I have an array of [5, 6, 7, 3, 9] , I would like to change each element from the array substracting by 2, then store the in a Set , so what I did is

Set<Integer> mySet = Arrays.stream(arr1).map(ele -> new Integer(ele - 2)).collect(Collectors.toSet());

but I am getting two exceptions here as

1. The method collect(Supplier<R>, ObjIntConsumer<R>, BiConsumer<R,R>) in the type IntStream is not applicable for the arguments (Collector<Object,?,Set<Object>>) "
2. Type mismatch: cannot convert from Collector<Object,capture#1-of?,Set<Object>> to Supplier<R>

What does those error mean and how can I fix the issue here with Java Stream operation?

Answer 1

It looks like arr1 is an int[] and therefore, Arrays.stream(arr1) returns an IntStream . You can't apply .collect(Collectors.toSet()) on an IntStream .
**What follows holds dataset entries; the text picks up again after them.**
Relaxed point defects in Sr2La2O5 (Cmce)

Each is one defect in a periodic cell, named by the atoms that it adds and removes. Nearby atoms may have rearranged, and its site needn't be the most stable one. Unless it was free, the lattice is the bulk crystal's, which may come from another functional.

One O vacancy (La24O59Sr24), relaxed in HSE06:
107
Lattice="12.2402 0 0 0 0 -13.6988 -6.1201 10.2205 6.8494" pbc="T T T"
O 4.615 1.003 -12.708
O 7.75 1.098 -12.643
La 6.124 2.251 -11.427
O 10.711 1.056 -11.3
O 6.128 0.002 -10.272
Sr 8.647 0.005 -10.282
O 0.018 3.386 -10.3
Sr 9.708 3.422 -10.268
Sr 2.552 3.487 -10.194
O 4.553 2.343 -9.227
O 7.71 2.33 -9.243
O -1.598 5.712 -9.249
O 1.565 5.761 -9.24
La -0.032 1.14 -9.105
La 6.117 4.548 -9.133
La 6.127 1.151 -7.993
La -0.015 4.551 -7.993
La 6.117 7.954 -7.997
O 1.568 2.346 -7.859
O 10.648 2.354 -7.889
O 4.52 5.721 -7.896
O 7.702 5.733 -7.893
Sr 2.524 0.014 -6.867
Sr -2.535 6.81 -6.854
O -0.006 6.807 -6.853
Sr 2.52 6.801 -6.859
O 12.234 0.003 -6.847
Sr 3.595 3.402 -6.823
O 6.122 3.408 -6.841
Sr 8.645 3.409 -6.846
O 4.536 1.074 -5.815
O 7.712 1.085 -5.812
O -1.587 4.486 -5.817
O 1.588 4.498 -5.808
O -4.56 7.857 -5.827
O 4.524 7.884 -5.843
La 0.003 2.27 -5.695
La 6.122 5.66 -5.705
La -0.001 9.069 -5.714
La 6.123 2.261 -4.567
La -0.004 5.675 -4.575
La 6.087 9.052 -4.573
O 1.587 1.086 -4.461
O 10.658 1.077 -4.454
O 7.706 4.487 -4.461
O -1.582 7.885 -4.463
O 1.589 7.9 -4.457
O 4.535 4.476 -4.45
Sr 8.645 0.008 -3.429
O -0.006 3.412 -3.426
Sr 2.526 3.403 -3.408
Sr 9.708 3.415 -3.424
Sr -3.601 6.811 -3.436
Sr 3.584 6.809 -3.427
O 6.112 6.81 -3.419
Sr -2.493 10.191 -3.414
O 4.525 2.304 -2.394
O 7.705 2.334 -2.389
O -1.598 5.735 -2.393
O 1.578 5.752 -2.398
O 4.514 9.136 -2.379
O -4.537 9.169 -2.408
La -0.005 1.146 -2.28
La 6.101 4.549 -2.268
La 0.007 7.963 -2.281
La 6.116 1.139 -1.153
La 0.006 4.568 -1.159
La 6.123 7.961 -1.152
O 10.651 2.318 -1.022
O 1.567 2.353 -1.049
O 4.531 5.741 -1.032
O 7.693 5.742 -1.034
O -1.594 9.148 -1.049
O 1.576 9.152 -1.028
O 0.01 0.014 0.01
O 6.108 3.402 0.004
Sr 8.636 3.406 -0.003
Sr -2.533 6.818 -0.008
O -0.012 6.823 -0.01
Sr 2.528 6.812 0
Sr 3.587 10.212 0.007
Sr 3.562 3.376 0.054
O -1.581 4.465 1.037
O 1.574 4.528 1.007
O -4.531 7.906 1.027
O 4.538 7.893 1.035
La -0.063 2.296 1.116
La 6.113 5.669 1.145
La 0 9.076 1.14
La 0.002 5.672 2.271
La 6.126 9.08 2.274
O 4.539 4.489 2.393
O 7.707 4.492 2.386
O -1.582 7.881 2.384
O 1.591 7.898 2.376
Sr -3.595 6.814 3.423
Sr 3.596 6.838 3.421
O 6.12 6.821 3.423
Sr -2.523 10.213 3.4
O 0.003 10.218 3.415
O 4.523 9.14 4.466
O -4.546 9.154 4.455
La 0.002 7.952 4.561
O -1.598 9.106 5.78
O 1.572 9.151 5.816
Sr -3.581 10.207 6.779
Sr 3.59 10.205 6.836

You can box it to a Stream<Integer> :

Set<Integer> mySet = Arrays.stream(arr1)
                           .boxed()
                           .map(ele -> ele - 2)
                           .collect(Collectors.toSet());

or even simpler:

Set<Integer> mySet = Arrays.stream(arr1)
                           .mapToObj(ele -> ele - 2)
                           .collect(Collectors.toSet());

Answer 2

Arrays.stream(int[]) returns an IntStream . And IntStream does not offer collect() methods that take a Collector .

If you need to use Collectors.toSet() , then you need a Stream<Integer> for it, and you can call mapToObj for that:

Set<Integer> mySet = Arrays.stream(arr1)
                           .mapToObj(ele -> ele - 2)
                           .collect(Collectors.toSet());

Answer 3

If you're open to using a third-party library, you can avoid boxing the int values as Integer using Eclipse Collections IntSet .

int[] array = {5, 6, 7, 3, 9};
IntStream stream = Arrays.stream(array).map(value -> value - 2);
IntSet actual = IntSets.mutable.ofAll(stream);
IntSet expected = IntSets.mutable.of(3, 4, 5, 1, 7);
Assert.assertEquals(expected, actual);

Note: I am a committer for Eclipse Collections.